Contaminated NEET said...

Yudkowsky's a cult leader, what else can you expect? Sure, he's brighter than the average Revelation-interpreting megalomaniac, and his followers all think they're Spock, but LW is a cult.

Simple innocent forums for philosophy enthusiasts don't have communes or group sex.

Cavalier said...

No offense, but... wut?

Contaminated NEET said...

They have houses where believers live a communal existence with fellow believers. They do a lot of "polyamory," which strangely enough, tends to involve the wise and benevolent leader mating with the most desirable females. They have "cuddlepiles." They have communal worship rituals like their solstice festivals. Their leader is borderline-superhuman, a man of destiny with the insight and spiritual development to save the world (which stubbornly refuses to properly recognize his greatness).

Their worldview is, of course, extremely eschatological. Wits have been calling the singularity "the Rapture of the Nerds" for decades, but LW takes it a step farther and asks you to join a group of fellow believers and dedicate your life to it.

LW members tend to be smart, articulate, and media-savvy. They do a good job presenting themselves as nothing more than a discussion forum, or at worst a subculture, for people interested in philosophy, rationality, AI, and all that. But when you get deep enough, you go live with them. That is a cult.

Anonymous said...

Hmm. Two things on this post :

https://www.amerika.org/politics/singularity/

Not sure if you've read it (maybe?) but the basilisk problem always reminded me of this.

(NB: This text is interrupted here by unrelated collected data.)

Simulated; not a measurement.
{"formula": "MgIr3B2", "space_group": "P6/mmm", "property": "Bader charges", "method": {"name": "r²SCAN, with Bader's analysis of the density", "program": "our DFT code", "known_error": "In our tests on over 100 crystals, our DFT code's and VASP's mean charges of an element differed by 0.01 e in the median, and by about 0.3 e at most, in perchlorates, where our DFT code's match a calculation with all the electrons."}, "notes": ["A Bader charge is not an oxidation state: in a salt it's usually smaller, and in an alloy it also counts how the atoms share the space.", "Our own script averages the atoms' charges, and gives any maximum of the density on a bond between two like atoms of a non-metal or metalloid to those atoms.", "Electrons between the atoms, as in an electride, count as an atom's unless the density has a maximum there.", "The values leave out spin–orbit coupling."], "values": {"mean_charges_e": {"Mg": 1.67, "Ir": -0.64, "B": 0.13}, "mean_basin_volumes_Å3": {"Mg": 6.1, "Ir": 19.3, "B": 6.4}}, "structure": {"cell": {"a": 5.549, "c": 2.885}, "sites": [["Mg", "1a", 0, 0, 0], ["Ir", "3g", 0.5, 0, 0.5], ["B", "2c", "1/3", "2/3", 0]], "relaxed_in": "r²SCAN", "starting_structure": "a calculated one from the Open Quantum Materials Database"}, "ground_state": {"method": "r²SCAN", "program": "our DFT code", "energy_above_hull_meV_per_atom": 10, "magnetic_order": "none"}, "run_times": {"this_property": ["Our DFT code, r²SCAN single point with Bader charges (6 atoms, 1,377 k-points): 20 s on 4 vCPUs (AMD EPYC)."]}}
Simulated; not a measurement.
{"formula": "TaNb12Sn3", "space_group": "Pmmm", "property": "Bader charges", "method": {"name": "r²SCAN, with Bader's analysis of the density", "program": "our DFT code", "known_error": "In our tests on over 100 crystals, our DFT code's and VASP's mean charges of an element differed by 0.01 e in the median, and by about 0.3 e at most, in perchlorates, where our DFT code's match a calculation with all the electrons."}, "notes": ["Sites are numbered by element in the order of the structure's list, and are given only where an element's atoms differ by 0.05 e or more.", "A Bader charge is not an oxidation state: in a salt it's usually smaller, and in an alloy it also counts how the atoms share the space.", "Our own script averages the atoms' charges, and gives any maximum of the density on a bond between two like atoms of a non-metal or metalloid to those atoms.", "Electrons between the atoms, as in an electride, count as an atom's unless the density has a maximum there.", "The values leave out spin–orbit coupling."], "structure": {"cell": {"a": 5.284, "b": 5.314, "c": 10.572}, "sites": [["Ta", "1a", 0, 0, 0], ["Nb", "2k", 0.2419, 0.5, 0], ["Nb", "2l", 0.2476, 0.5, 0.5], ["Nb", "2s", 0.5, 0, 0.1205], ["Nb", "2s", 0.5, 0, 0.3732], ["Nb", "4u", 0, 0.2433, 0.2463], ["Sn", "1c", 0, 0, 0.5], ["Sn", "2t", 0.5, 0.5, 0.2503]], "relaxed_in": "r²SCAN", "starting_structure": "a calculated one from the Alexandria database"}, "values": {"mean_charges_e": {"Ta": -0.33, "Nb": 0.28, "Sn": -1.01}, "charges_of_unlike_sites_e": {"Nb1": 0.24, "Nb2": 0.34, "Nb3": 0.25, "Nb4": 0.31, "Nb5": 0.27, "Sn1": -0.94, "Sn2": -1.05}, "mean_basin_volumes_Å3": {"Ta": 19.7, "Nb": 17.4, "Sn": 22.6}}, "ground_state": {"method": "r²SCAN", "program": "our DFT code", "energy_above_hull_meV_per_atom": 0, "magnetic_order": "none"}, "run_times": {"this_property": ["Our DFT code, r²SCAN single point with Bader charges (16 atoms, 294 k-points): 34 s on 16 vCPUs (AMD EPYC)."]}}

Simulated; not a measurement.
{"formula": "RbHS2O7", "space_group": "P2_1/c", "property": "spin–orbit splittings at the band edges", "method": {"name": "r²SCAN with spin–orbit coupling", "program": "dft", "known_error": "In our tests on 11 semiconductors with no atom heavier than tellurium, r²SCAN's split-off energies were typically 5% under the measured ones (in Carrier and Wei, arXiv:cond-mat/0403409), while its gaps are usually too narrow, and its spin splittings have had only one test against measurement (Sakano et al., arXiv:1205.3005)."}, "notes": ["The bands, and so the gap, were made self-consistent with spin–orbit coupling, with no atom moved.", "The crystal has an inversion, which with time reversal keeps every level twofold, so no band's spins are split.", "Coordinates of k are in the reciprocal axes of the conventional cell.", "The remaining notes are on the crystal's structure and ground state.", "The gap in r²SCAN is typically 20 to 30% too narrow, by our tests."], "values": {"r²SCAN_gap_without_the_coupling_eV": 6.25, "r²SCAN_gap_with_the_coupling_eV": 6.25, "valence_top_at": "near k = (0.17, 0, 0.17)", "conduction_bottom_at": "Γ", "valence_spin_splitting_meV": 0, "valence_spin_splitting_coefficient_α_eV_Å": 0, "conduction_spin_splitting_meV": 0, "conduction_spin_splitting_coefficient_α_eV_Å": 0}, "structure": {"cell": {"a": 7.316, "b": 10.857, "c": 8.614, "beta": 106.52}, "sites": [["Rb", "4e", 0.1563, 0.1997, 0.0336], ["H", "4e", 0.393, 0.5522, 0.2067], ["S", "4e", 0.1795, 0.5568, 0.8912], ["S", "4e", 0.4163, 0.5947, 0.679], ["O", "4e", 0.0205, 0.6253, 0.7928], ["O", "4e", 0.1877, 0.0718, 0.3543], ["O", "4e", 0.2258, 0.5878, 0.0619], ["O", "4e", 0.2424, 0.5925, 0.5509], ["O", "4e", 0.3747, 0.6197, 0.8479], ["O", "4e", 0.4377, 0.1815, 0.823], ["O", "4e", 0.4935, 0.0383, 0.1941]], "relaxed_in": "r²SCAN", "starting_structure": "a calculated one from the Materials Project"}, "ground_state": {"method": "r²SCAN", "program": "dft", "energy_above_hull_meV_per_atom": 0, "magnetic_order": "none"}, "notes_on_the_results": {"notes": ["Without the coupling, neither edge is a threefold level that lies clear of the other bands, so no split-off energy is given."]}, "run_times": {"this_property": ["r²SCAN+SOC single point with band energies (44 atoms, 20 k-points, with a search for the band edges over many further k-points): 39 s on 16 vCPUs (AMD EPYC)."]}}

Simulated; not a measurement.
{"formula": "Hf2Pd2Cu2InGa", "space_group": "P-4m2", "property": "plasma frequency and Fermi velocity", "method": {"name": "r²SCAN", "program": "The DFT code and BoltzTraP2 26.3.1", "known_error": "In our tests on 28 metals, its plasma frequencies missed the measured ones by 13% in the median and were mostly too high, most of all in the magnets Fe and FeSn, at 1.7 and 2.6 times the measured."}, "notes": ["BoltzTraP2 interpolated the bands from 165 irreducible k-points. The sums over the Fermi surface are at 300 K, without spin–orbit coupling. The plasma frequency is Drude's, unscreened. All electrons are taken to have one mean free path λ, which isn't calculated. Correlations that make electrons heavier are left out."], "values": {"plasma_frequency_eV": 4.09, "rms_fermi_velocity_1e5_m_per_s": 5.56, "resistivity_times_mean_free_path_1e-16_ohm_m2": 17.0, "lowest_plasma_frequency_eV": 3.84, "highest_plasma_frequency_eV": 4.21, "resistivity_times_mean_free_path_along_best_axis_1e-16_ohm_m2": 16.1, "resistivity_times_mean_free_path_along_worst_axis_1e-16_ohm_m2": 19.3}, "structure": {"cell": {"a": 4.482, "c": 6.42}, "sites": [["Hf", "1a", 0, 0, 0], ["Hf", "1c", 0.5, 0.5, 0.5], ["Pd", "2g", 0, 0.5, 0.263], ["Cu", "2g", 0, 0.5, 0.7371], ["In", "1b", 0.5, 0.5, 0], ["Ga", "1d", 0, 0, 0.5]], "relaxed_in": "r²SCAN", "starting_structure": "a calculated one from the Open Quantum Materials Database"}, "ground_state": {"method": "r²SCAN", "program": "dft", "energy_above_hull_meV_per_atom": 56, "magnetic_order": "none"}, "notes_on_the_results": {"notes": ["The plasma frequency is 4.21 eV in the ab plane and 3.84 along c, with a root mean square of 4.09. On their own k-mesh, these sums have 0.33 states per eV and atom at the Fermi level.", "The resistivity times λ is 16.1 × 10⁻¹⁶ Ω m² in the ab plane and 19.3 along c, with a harmonic mean of 17.0."]}, "run_times": {"this_property": ["r²SCAN single point with band energies, 2 runs (8 atoms, 360 k-points): 25 s (bands at 72 k-points) and 37 s (bands at 165 k-points) on 4 vCPUs (AMD EPYC).", "r²SCAN single point with band energies (8 atoms, 360 k-points, bands at 320 k-points): 19 s on 16 vCPUs (AMD EPYC).", "BoltzTraP2, band interpolation and Boltzmann transport, 2 runs (8 atoms, 5 bands): 5 s (165 irreducible k-points) and 6 s (72 irreducible k-points) on 4 vCPUs (Intel Xeon).", "Together these used 9.9 vCPU-minutes."]}}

Regarding the basilisk itself

- the actions of non-donators do not count as defection (I've donated zero dollars to the creation or upkeep of, say, General Motors. In fact I've never bought a single product from them, only second hand goods. I'm not defecting against them, nor co-operating).

- "incentive to hurt" - this seems to me like they expect the superintelligence to act like a petty child. Petty children level analysis then?

- I have never really read Yudkowskis responses before but, yikes. Isn't a rational agent meant to update their perceptions with new information? He just twisted himself into knots rather than point out the obvious flaws in the argument.







Alrenous said...

Non-donation is indeed not defection; the basilisk is defecting on you, and promises to defect harder if you don't submit. Standard extortion, except for the time-travel / telepathy / perpetual motion.

I wonder if it was intended to be a backhand dig at the idea of Hell. Or this: "Say Atheism is Christian without saying it's Christian," depending on how much irony is involved.